» REQUIREMENT
Search the records below for the line containing "Task: estimate the GGA-PBE result". Output that line and all later lines exactly; output nothing else.

» DATA FOR ANALYSIS
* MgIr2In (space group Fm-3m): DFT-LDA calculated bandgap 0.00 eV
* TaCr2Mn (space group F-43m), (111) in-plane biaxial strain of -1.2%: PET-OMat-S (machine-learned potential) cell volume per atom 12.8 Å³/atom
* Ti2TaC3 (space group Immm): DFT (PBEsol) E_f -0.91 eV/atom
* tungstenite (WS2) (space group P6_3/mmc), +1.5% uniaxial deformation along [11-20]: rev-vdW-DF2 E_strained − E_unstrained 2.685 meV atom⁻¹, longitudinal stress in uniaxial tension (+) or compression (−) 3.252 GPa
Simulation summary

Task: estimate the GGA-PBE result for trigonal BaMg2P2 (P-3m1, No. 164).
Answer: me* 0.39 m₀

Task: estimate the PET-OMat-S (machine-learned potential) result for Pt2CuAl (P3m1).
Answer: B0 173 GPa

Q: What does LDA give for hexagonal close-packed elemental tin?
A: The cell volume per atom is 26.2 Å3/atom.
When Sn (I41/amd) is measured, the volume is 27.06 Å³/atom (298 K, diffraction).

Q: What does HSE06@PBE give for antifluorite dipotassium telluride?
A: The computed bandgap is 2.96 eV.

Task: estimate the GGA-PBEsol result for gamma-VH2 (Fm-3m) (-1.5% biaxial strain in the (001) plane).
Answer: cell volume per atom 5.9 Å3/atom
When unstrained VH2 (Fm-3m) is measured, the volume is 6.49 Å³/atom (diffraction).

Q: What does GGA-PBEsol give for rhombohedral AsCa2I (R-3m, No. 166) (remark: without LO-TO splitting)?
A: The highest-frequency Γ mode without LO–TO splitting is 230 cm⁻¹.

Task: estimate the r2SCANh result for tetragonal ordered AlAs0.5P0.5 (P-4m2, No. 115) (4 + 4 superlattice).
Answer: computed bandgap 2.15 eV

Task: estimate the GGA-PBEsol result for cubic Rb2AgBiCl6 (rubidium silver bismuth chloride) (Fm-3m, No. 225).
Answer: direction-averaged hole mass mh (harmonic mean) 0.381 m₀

» RESPONSE TO THE TASK
Task: estimate the GGA-PBE result for trigonal BaMg2P2 (P-3m1, No. 164).
Answer: me* 0.39 m₀

Task: estimate the PET-OMat-S (machine-learned potential) result for Pt2CuAl (P3m1).
Answer: B0 173 GPa

Q: What does LDA give for hexagonal close-packed elemental tin?
A: The cell volume per atom is 26.2 Å3/atom.
When Sn (I41/amd) is measured, the volume is 27.06 Å³/atom (298 K, diffraction).

Q: What does HSE06@PBE give for antifluorite dipotassium telluride?
A: The computed bandgap is 2.96 eV.

Task: estimate the GGA-PBEsol result for gamma-VH2 (Fm-3m) (-1.5% biaxial strain in the (001) plane).
Answer: cell volume per atom 5.9 Å3/atom
When unstrained VH2 (Fm-3m) is measured, the volume is 6.49 Å³/atom (diffraction).

Q: What does GGA-PBEsol give for rhombohedral AsCa2I (R-3m, No. 166) (remark: without LO-TO splitting)?
A: The highest-frequency Γ mode without LO–TO splitting is 230 cm⁻¹.

Task: estimate the r2SCANh result for tetragonal ordered AlAs0.5P0.5 (P-4m2, No. 115) (4 + 4 superlattice).
Answer: computed bandgap 2.15 eV

Task: estimate the GGA-PBEsol result for cubic Rb2AgBiCl6 (rubidium silver bismuth chloride) (Fm-3m, No. 225).
Answer: direction-averaged hole mass mh (harmonic mean) 0.381 m₀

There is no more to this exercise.